**TRY IT:**
Return each line exactly as written. Begin with the first line of the entries and end with the line that has "2.98 eV | - |".

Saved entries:
Computed values

| formula | symmetry | system | functional | remark | result | expt. |
|---|---|---|---|---|---|---|
| ZnMoO4 | P2/c | - | r2SCAN+D3(BJ) | - | computed widest DOS gap near the Fermi level E_F 2.511 eV; computed occupied-unoccupied gap 2.511 eV | band gap = 3.22 eV (wolframite) |
| B19 WIr | - | - | r²SCAN | - | N(E) within ~0.2 eV of E_F 0.592 states/eV per atom; mean Fermi velocity ⟨v_F⟩ 6.000 10⁵ m/s | - |
| hexagonal Cr2RhN | No. 187 | neutral Rh vacancy, pure-element reservoirs, 36-atom supercell | SOGGA | doubtful: it includes the strain energy of another functional's geometry | defect formation energy 3.68 eV | - |
| orthorhombic yttrium nickelate (100) | No. 62 | d_slab = 8.2 Å | HSE | - | ionization energy 6.68 eV | - |
| monoclinic La3IrPt2 | No. 12 | - | r²SCAN | - | average volume per atom 26.1 Å^3/atom | - |
| ilmenite-type CuVO3 | No. 148 | Sb on the Cu site, site fraction 1/8 | HSE | doubtful: it includes the strain energy of another functional's geometry | substitution energy E_sub -0.43 eV | - |
| triclinic AgP2BiS6 | No. 2 | Cl on the S site (site 2 of 6), site fraction 1/24 | HSE | doubtful: it includes the strain energy of another functional's geometry | substitution energy E_sub 0.88 eV | - |
| TaNbPt4 | Cmmm | - | GGA-PBEsol | - | N(E) within ~0.4 eV of E_F 0.436 states/eV per atom; formation energy referenced to the I4/mmm phases of TaPt2 and NbPt2 -0.108 meV/atom | - |
| rhombohedral Na2Li2SrP2 | No. 166 | - | r2SCAN+D3(BJ)-ATM | - | enthalpy of formation -0.85 eV/atom | - |
| kotulskite (PdTe) | P63/mmc | (10-10) surface, 14.4 Å film | r²SCAN | - | work function 4.93 eV | - |
| orthorhombic In3AsSSe2 (100) | No. 31 | d_slab = 6.2 Å | r2SCAN+D3(BJ)-ATM | doubtful: it includes the strain energy of another functional's geometry | γ_surf 0.56 J/m2 | - |
| tetragonal FeCo2Al3 (101) | No. 123 | d_slab = 10.7 Å | r²SCAN | - | average nearest-neighbor distance 2.431 Å; film thickness t from the outermost nuclear positions 9.956 Å; smallest interatomic separation 2.398 Å | - |
| Y3Si | - | film, in (010) orientation,, approximately 14 Å thick | r²SCAN | - | work function 2.98 eV | - |
| trigonal CsRbCdHgSb2 | No. 156 | Zn on the Hg site, site fraction 1/4 | GGA-PBEsol | - | substitution energy E_sub 0.15 eV | - |
| tetragonal Sr2Pd3CuSb4 | No. 115 | Bi on the Sb site (site 3 of 3), site fraction 1/16 | r²SCAN | - | substitution energy E_sub 0.55 eV | - |
| B2 cobalt aluminide | - | - | BLYP | - | average volume per atom 12.1 Å^3/atom | - |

Q: What does r2SCAN give for LaScAg2F8 (I4/mmm)?
A: The volume is 14.2 Å³ per atom.

Q: What does PBEsol give for WMo2Mn (F-43m)?
A: The volume is 14.2 Å³ per atom.

Q: What does HSE06 give for Y2NiAg (Amm2)?
A: The volume is 22.6 Å³ per atom.

Task: estimate the r2SCAN0+SOC result for K2WO2F4 (C2/m).
Answer: volume 14.9 Å³ per atom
Formula & Space group & Case & Theory & Average volume per atom [A^3/atom] & lab value \\
\hline
Fe1 O6 Ru1 Ti1 & Cmmm, No. 65 & - & r²SCAN+U & 10.5 & - \\
Np1 Pt2 Si2 & I4/mmm, No. 139 & - & r2SCAN & 17.4 & - \\
Cl2 Ho1 O2 Sc1 & P21/m, No. 11 & - & r²SCAN+rVV10 & 16.3 & - \\
Co1 O6 Sr1 Tc2 & R3, No. 146 & - & r²SCAN+U & 11.6 & - \\
Na3 Sb2 Te3 & R3, No. 146 & nonmagnetic calculation & r²SCAN+rVV10 & 34.1 & - \\
Ni2 Sb1 Te2 & P63/mmc, No. 194 & - & r2SCAN & 21.7 & volume 20.63 Å³/atom (diffraction) \\
Co1 Si1 Ta1 & Pnma, No. 62 & nonmagnetic calculation & r2SCAN & 13.0 & - \\
Na3GdCl6 & R-3 & - & PBE & 28.5 & - \\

We ran the study of a defect (r2SCAN, against HSE06's band edges) on interstitial H in As1 O1 Y1 Zn1 [P4/nmm, #129] and found that its defect formation energy (DFE) with E$_F$ at the center of the band gap, under defect-favoring growth conditions is 1.81 eV.
We ran the study of a defect (r2SCAN, against HSE06's band edges) on interstitial O in YSc2SbO7 [Cmcm] and found that its defect formation energy (DFE) with E$_F$ at the center of the band gap, under defect-favoring growth conditions is 1.31 eV and its interstitial formation energy at mid-gap (elemental reference) is 0.21 eV.
We ran the study of a defect (r2SCAN+rVV10, against HSE06's band edges) on interstitial H in CdAl2SiSb4 [I-42m] and found that its defect formation energy (DFE) with E$_F$ at the center of the band gap, under defect-favoring growth conditions is 1.57 eV.
When interstitial H in Ag2 Cd1 S3 Se1 Sn1 [Cm, #8] is calculated with the study of a defect (r2SCAN+rVV10, against HSE06's band edges), the defect formation energy (DFE) with E$_F$ at the center of the band gap, under defect-favoring growth conditions is 1.02 eV.
We ran the study of a defect (r2SCAN, against HSE06's band edges, with one trapped carrier's self-interaction removed) on a Mg-on-Ga substitution in perovskite DyGaO$_3$ and found that its defect formation energy (DFE) with E$_F$ at the center of the band gap, under defect-favoring growth conditions is -0.52 eV.
We ran the study of a defect (r2SCAN, against HSE06's band edges) on interstitial H in Ge1 Li1 Rh1 Ti1 [F-43m, #216] and found that its defect formation energy (DFE) with E$_F$ at the center of the band gap, under defect-favoring growth conditions is 1.87 eV and its formation energy of interstitial H⁺ with the Fermi level at the valence band maximum is 0.93 eV.
When interstitial Cu in Al3 B1 N4 [Pmn2$_1$, #31] is calculated with the study of a defect (r2SCAN, against HSE06's band edges), the defect formation energy (DFE) with E$_F$ at the center of the band gap, under defect-favoring growth conditions is 6.48 eV and the formation energy of interstitial Cu at mid-gap, referenced to elemental Cu is 6.48 eV.
We ran the study of a defect (r2SCAN, against HSE06's band edges) on P on S's site in KDyS2 [R-3m] and found that its defect formation energy (DFE) with E$_F$ at the center of the band gap, under defect-favoring growth conditions is 1.29 eV.
We ran the study of a defect (r2SCAN, against HSE06's band edges, with one trapped carrier's self-interaction removed) on P on S's site in LiAgMgGaAlS5 [P21] and found that its defect formation energy (DFE) with E$_F$ at the center of the band gap, under defect-favoring growth conditions is 1.62 eV.
When a Ni-on-Cu substitution in chalcopyrite CuAlTe$_2$ is calculated with the study of a defect (r2SCAN, against HSE06's band edges), the defect formation energy (DFE) with E$_F$ at the center of the band gap, under defect-favoring growth conditions is 0.67 eV.
We ran the study of a defect (r2SCAN, against HSE06's band edges) on interstitial H in chalcopyrite LiGaTe2 [I-42d] and found that its defect formation energy (DFE) with E$_F$ at the center of the band gap, under defect-favoring growth conditions is 1.90 eV.
When Ni on Cu's site in Li5CuS3 [Imm2] is calculated with the study of a defect (r2SCAN, against HSE06's band edges), the defect formation energy (DFE) with E$_F$ at the center of the band gap, under defect-favoring growth conditions is 0.96 eV.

DFT results

tetragonal AuBr (gold(I) bromide) (P4_2/ncm), -2% [100] uniaxial strain / PBE+D3(BJ) (remark: without LO-TO splitting) / top optical phonon 240 cm-1
rhombohedral Lu2NdO6Y (R32) / SevenNet-l3i5+D3(BJ) (machine-learned potential) (remark: without LO-TO splitting) / top optical phonon 663 cm-1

crystal	symmetry	case	method	remark	result
IrSi₃As₂	P1	-	r2SCAN	signs depend on the cell's orientation	electrons' part of the Pockels coefficient (r33) 2.82 pm/V; electrons' part of the Pockels coefficient (r31) 1.33 pm/V; electrons' part of the Pockels coefficient (r53) 1.36 pm/V; electrons' part of the Pockels coefficient (r21) 0.20 pm/V; electrons' part of the Pockels coefficient (r11) 0.19 pm/V; electrons' part of the Pockels coefficient (r23) 0.13 pm/V
cubic thoria	-	at a temperature of 300 K	r2SCAN	-	median free path (heat carriers) 21 nm; median speed (heat carriers) 3.2 km/s; median lifetime (heat carriers) 8.0 ps
K2Pb2O3	I213	-	r2SCAN	-	calculated band gap 1.99 eV
GaAgTeS	Cc	free carriers (electrons)	HSE06 + SOC	-	highest power factor over relaxation time (300 K) 1.5 ×10¹⁰ W/(m K² s); highest power factor over relaxation time (600 K) 4.1 ×10¹⁰ W/(m K² s); highest power factor over relaxation time (900 K) 7.2 ×10¹⁰ W/(m K² s)
calcium silver scandium fluoride (CaAgScF₆)	P4₂nm	p-type carriers	r2SCAN + SOC	The holes are so heavy that they may hop rather than move in bands, which the calculation assumes	highest power factor over relaxation time (300 K) 16 ×10¹⁰ W/(m K² s); highest power factor over relaxation time (600 K) 12 ×10¹⁰ W/(m K² s); highest power factor over relaxation time (900 K) 9.2 ×10¹⁰ W/(m K² s)
zinc aluminum telluride (Zn₃Al₂Te₆)	R3	at a temperature of 600 K	r2SCAN+rVV10	-	lattice thermal conductivity (a) 2.2 W/(m K); lattice thermal conductivity (b) 2.2 W/(m K); lattice thermal conductivity (c) 2.3 W/(m K)
monoclinic bismuth chromite	-	at a temperature of 600 K	r2SCAN+U	-	lattice thermal conductivity 2.0 W/(m K); isotopically pure lattice thermal conductivity 2.0 W/(m K); lattice thermal conductivity in 100 nm grains 1.7 W/(m K); lattice thermal diffusivity 0.61 mm²/s; isochoric heat capacity 3.26 MJ/(m³ K); heat capacity weighted anharmonic linewidth percent of frequency 5.8
Na₃InP₂O₈	C2/m	-	r2SCAN	has imaginary modes	most imaginary phonon frequency -25 cm-1; highest phonon frequency 1196 cm-1; highest longitudinal phonon frequency at gamma 1196 cm-1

[PBEsol + SOC] rock-salt thorium monoselenide: ħω_max = 25 meV
[PBEsol] niobium triselenide (NbSe3) (P21/m, No. 11): ħω_max = 39 meV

Simulation summary

Formula & Symmetry & System & Method & Remark & Result \\
\hline
IrNiO$_4$ & Cmmm & - & r2SCAN+U & - & volume per atom 10.4 Å3/atom \\
Cu2ZnSiS4 & Pc & Zn vacancy & r2SCAN with HSE06 band edges & further charges may be stable & number of unpaired spins in charge state -1 1; number of unpaired spins in charge state -2 0.00 \\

Simulation summary

1. dehydrated a-SiO<sub>2</sub> surface carrying free OH groups (1.4 per nm²) alongside strained, exposed Si atoms, Cl atom (bonded to Si of the surface) of reacted BCl3 (split into BCl2 (on O) and Cl (on Si)), 0.69 nm⁻² coverage: r²SCAN ΔSCF on r²SCAN+rVV10 geometries (remark: its lab check passed, but had no case like this; one small patch, and a learned potential made the glass; the surface is metastable, as it has a lower form; other products may be lower) Cl 2p3/2 binding energy (referenced to the vacuum level of the adsorbate-free surface, calibrated to one measured line) 206.03 eV
2. amorphous InGaZnO4 of low density (4.75 g/cm³), O atom (bonded to 1 In, 1 Ga and 1 Zn; 1.68 Å from the defect) at interstitial H (charge +1; as a hydroxyl; nearest metals In at 2.5 Å, In at 2.5 Å, Zn at 2.6 Å, In at 2.7 Å and In at 2.7 Å): HSE06 on r²SCAN geometries (remark: such values missed their lab check; a learned potential made the glass) oxygen-17 quadrupolar coupling C_Q 4.81 MHz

r2SCAN run on Ni3 W1 (Pmmn) finished: formation energy = -0.07 eV atom⁻¹
HSE06 run on Au1 Pd4 (I4/mmm) finished: formation energy = -0.04 eV atom⁻¹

LaTaN3 (C2/m) was studied in r²SCAN, where its electron effective mass at 20° from the normal to the bc plane equals 0.53 m_0, its electron effective mass along b equals 0.68 m_0 and its effective electron mass at 20° to the c direction equals 0.78 m_0.
Within r²SCAN+rVV10, UHSBr (R3m) is found to have a conduction-band effective mass parallel to the ab plane of 4.1 m_0.
Within r²SCAN+rVV10, YBiSe3 (P2_1/m) is found to have an effective electron mass at 3° to the [101] direction of 0.43 m_0, an electron effective mass along b of 0.68 m_0 and an effective electron mass at 18° to the [10−1] direction of 5.8 m_0.
Within r²SCAN+rVV10, SnGe2Se3 (P21/m) is found to have an electron effective mass in a direction tilted 3 degrees from the perpendicular to the ab plane of 0.081 m_0, an electron effective mass along b of 0.14 m_0 and an electron effective mass me* at 3° from a of 0.85 m_0.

**TASK OUTPUT:**
Computed values

| formula | symmetry | system | functional | remark | result | expt. |
|---|---|---|---|---|---|---|
| ZnMoO4 | P2/c | - | r2SCAN+D3(BJ) | - | computed widest DOS gap near the Fermi level E_F 2.511 eV; computed occupied-unoccupied gap 2.511 eV | band gap = 3.22 eV (wolframite) |
| B19 WIr | - | - | r²SCAN | - | N(E) within ~0.2 eV of E_F 0.592 states/eV per atom; mean Fermi velocity ⟨v_F⟩ 6.000 10⁵ m/s | - |
| hexagonal Cr2RhN | No. 187 | neutral Rh vacancy, pure-element reservoirs, 36-atom supercell | SOGGA | doubtful: it includes the strain energy of another functional's geometry | defect formation energy 3.68 eV | - |
| orthorhombic yttrium nickelate (100) | No. 62 | d_slab = 8.2 Å | HSE | - | ionization energy 6.68 eV | - |
| monoclinic La3IrPt2 | No. 12 | - | r²SCAN | - | average volume per atom 26.1 Å^3/atom | - |
| ilmenite-type CuVO3 | No. 148 | Sb on the Cu site, site fraction 1/8 | HSE | doubtful: it includes the strain energy of another functional's geometry | substitution energy E_sub -0.43 eV | - |
| triclinic AgP2BiS6 | No. 2 | Cl on the S site (site 2 of 6), site fraction 1/24 | HSE | doubtful: it includes the strain energy of another functional's geometry | substitution energy E_sub 0.88 eV | - |
| TaNbPt4 | Cmmm | - | GGA-PBEsol | - | N(E) within ~0.4 eV of E_F 0.436 states/eV per atom; formation energy referenced to the I4/mmm phases of TaPt2 and NbPt2 -0.108 meV/atom | - |
| rhombohedral Na2Li2SrP2 | No. 166 | - | r2SCAN+D3(BJ)-ATM | - | enthalpy of formation -0.85 eV/atom | - |
| kotulskite (PdTe) | P63/mmc | (10-10) surface, 14.4 Å film | r²SCAN | - | work function 4.93 eV | - |
| orthorhombic In3AsSSe2 (100) | No. 31 | d_slab = 6.2 Å | r2SCAN+D3(BJ)-ATM | doubtful: it includes the strain energy of another functional's geometry | γ_surf 0.56 J/m2 | - |
| tetragonal FeCo2Al3 (101) | No. 123 | d_slab = 10.7 Å | r²SCAN | - | average nearest-neighbor distance 2.431 Å; film thickness t from the outermost nuclear positions 9.956 Å; smallest interatomic separation 2.398 Å | - |
| Y3Si | - | film, in (010) orientation,, approximately 14 Å thick | r²SCAN | - | work function 2.98 eV | - |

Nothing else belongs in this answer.